In 2009, the Georgia Council on Developmental Disabilities launched a statewide community organizing initiative called Real Communities, in order to support community-based projects that intentionally bring with and without disabilities together to create sustainable change. We wanted to learn more about the conditions that encourage all members of a community to contribute and meaningfully participate in civic and community life while enhancing their social connections through collaboration. By connecting people with disabilities to other members of their communities with common interests, we seek to build more avenues to natural supports and relationships outside of disability and other human services.
Our approach centers around people who live at the intersection of multiple marginalized identities, whether they have a disability or they are a person of color, LGBTQ, poor, an immigrant, a refugee, or have experienced homelessness or incarceration. We are finding ways to build solidarity and reciprocity across and among identity lines and become better allies with others working to overcome various injustices of social exclusion. Each community works on issues of importance to them and we have supported groups to work on issues as diverse as food justice, mass incarceration, the death penalty, family support for immigrant parents, neighborhood-based relationship building and connection projects, community based transportation in a rural area, and TimeBanks. To us, the “who” is more important than the “what.” We push groups to regularly ask themselves, “who is missing?” and “How do we reach out and engage more and more people?”

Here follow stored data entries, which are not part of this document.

In0.5625Ga0.4375As/GaAs0.0625Sb0.9375 on Al0.0625Ga0.9375Sb(001) / ML-HSE06 + SOC (remark: this method failed a lab check) / electron barrier from the first layer into the second 0.72 eV
Cd0.625Zn0.375S–Sn0.125Si0.875 heterointerface, (001) orientation, at the in-plane lattice constant of GaAs / ML-HSE06 + SOC (remark: this method failed a lab check) / electron barrier from the first layer into the second 0.11 eV
In0.625Ga0.375As0.875Sb0.125–InP heterointerface, (001) orientation, at the in-plane lattice constant of InP / ML-HSE06 + SOC (remark: this method failed a lab check) / electron barrier from the first layer into the second 0.37 eV
In0.125Ga0.875As/Al0.5625Ga0.4375As0.375P0.625 on AlAs0.75Sb0.25(001) / ML-HSE06 + SOC (remark: this method failed a lab check) / electron barrier from the first layer into the second 0.29 eV
Sn0.09375Ge0.90625–Ge0.28125Si0.71875 heterointerface, (110) orientation, at the in-plane lattice constant of GaAs / ML-HSE06 + SOC (remark: this method failed a lab check) / electron barrier from the first layer into the second -0.13 eV
Al0.0625Ga0.9375As0.75P0.25/Zn0.25Cd0.1875Mg0.5625S on GaAs(001) / ML-HSE06 + SOC (remark: this method failed a lab check) / electron barrier from the first layer into the second 0.00 eV
GaP/MgS on GaAs(001) / ML-HSE06 + SOC (remark: this method failed a lab check) / electron barrier from the first layer into the second 0.50 eV
Ga0.75In0.25As–Ga0.1875Al0.8125P heterointerface, (110) orientation, at the in-plane lattice constant of GaAs / ML-HSE06 + SOC (remark: this method failed a lab check) / electron barrier from the first layer into the second 0.10 eV
GaSb0.4375As0.5625–Cd0.6875Zn0.3125Se heterointerface, (110) orientation, at the in-plane lattice constant of InP / ML-HSE06 + SOC (remark: this method failed a lab check) / electron barrier from the first layer into the second -0.28 eV
Al0.125Ga0.875As0.5625Sb0.4375–Hg0.25Cd0.75S0.8125Te0.1875 heterointerface, (001) orientation, at the in-plane lattice constant of InP / ML-HSE06 + SOC (remark: this method failed a lab check) / electron barrier from the first layer into the second -0.71 eV
GaAs–Ga0.625Al0.375As heterointerface, (001) orientation, at the in-plane lattice constant of InSb / ML-HSE06 + SOC (remark: this method failed a lab check) / electron barrier from the first layer into the second 0.38 eV
AlP0.875As0.125–Al0.75In0.25As heterointerface, (001) orientation, at the in-plane lattice constant of AlAs0.25P0.75 / ML-HSE06 + SOC (remark: this method failed a lab check) / electron barrier from the first layer into the second 0.18 eV
Ga0.25Al0.75As–GaP0.0625As0.9375 heterointerface, (001) orientation, at the in-plane lattice constant of Ge / ML-HSE06 + SOC (remark: this method failed a lab check) / electron barrier from the first layer into the second -0.19 eV
Ga0.9375In0.0625As–In0.1875Al0.8125As0.9375Sb0.0625 heterointerface, (001) orientation, at the in-plane lattice constant of InP / ML-HSE06 + SOC (remark: this method failed a lab check) / electron barrier from the first layer into the second 0.63 eV
Al0.5625Ga0.4375As/Al0.8125Ga0.1875As0.75Sb0.25 on GaAs(001) / ML-HSE06 + SOC (remark: this method failed a lab check) / electron barrier from the first layer into the second -0.21 eV
In0.9375Ga0.0625As0.5625Sb0.4375–InSb0.5625P0.4375 heterointerface, (110) orientation, at the in-plane lattice constant of In0.125Al0.875Sb / ML-HSE06 + SOC (remark: this method failed a lab check) / electron barrier from the first layer into the second 0.25 eV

When I speak to others about my work, they are often baffled as to why a disability organization would invest significant personnel and financial resources in a community organizing initiative that by design does not primarily focus on disability. Over the past 25 years, there have been many policy changes that have significantly impacted the lives of people with disabilities and their families. Policies such as the Americans with Disabilities Act and legal decisions such as Olmstead, and the improvement and development of disability services intended to be integrated and person centered, have made undeniable changes to the lives of many people with disabilities. Despite these important advances and shifts in policies and services, the majority of people with disabilities are still overwhelmingly isolated and segregated from their non-disabled peers and neighbors, while navigating high levels of unemployment and poverty.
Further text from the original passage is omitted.